Exploring Teacher Anxiety in Relation to Outdoor Teaching and Learning Hamnett, Jackie


I believed students should be outdoors more often for learning, but I felt anxious about ensuring I was doing a good job as a teacher with respect to the curriculum. Why was I, a teacher with 30 years experience, feeling so anxious about this aspect of my teaching? I wondered, what was causing my anxiety and how I could resolve that feeling? Over a period of 5 months, I took my grade 4/5 class of 23 public elementary school students outdoors for teaching and learning at least two days a week out of the four days I worked. I conducted a self-study and took a qualitative research approach in collecting data. During our outdoor explorations, I kept a journal, wrote field notes, took photographs, examined students’ work in relation to our outdoor explorations, wrote reflections and discussed my journal entries and reflections with critical friends. Using a latent thematic analysis method allowed me to analyse and report on patterns within my data, independently, by comparing two data sets or by finding a topic in the whole data set. From analysis of my data, I was able to identify three main themes and sub themes: Teaching- curriculum and intentionality, Learning – my learning and student learning- physical activity, experiential, safety, and engagement and finally Emotions- my feelings and student feelings.
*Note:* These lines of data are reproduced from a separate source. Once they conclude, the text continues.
P213 CoSi(110) on Fd-3m ScNi2(111)
functional: ML-r²SCAN+rVV10
remark: this method failed a lab check
ideal work of separation: 4.1 J/m²

chalcopyrite AgInTe2(001) covered by InSe(0001) [P-6m2]
functional: ML-r²SCAN+rVV10
remark: this method failed a lab check
ideal work of separation: 0.1 J/m²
Estimates from a network trained on simulations (not calculations).

| Crystal | Symmetry | Functional | Predicted band gap [eV] |
|---|---|---|---|
| orthorhombic La4SnSe2 | Cmcm | ML-DFT (r2SCAN) | 0.0 |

The results showed my anxiety was evident across the three themes throughout but by the end of my self-study I had a better understanding of my anxiety and what was causing it. I saw the positive effects the outdoors had on mine and students’ wellbeing and across a variety of subject areas and competencies which helped me feel more confident about taking my class outdoors for explorations. I plan to continue developing a cross-curricular outdoor programme.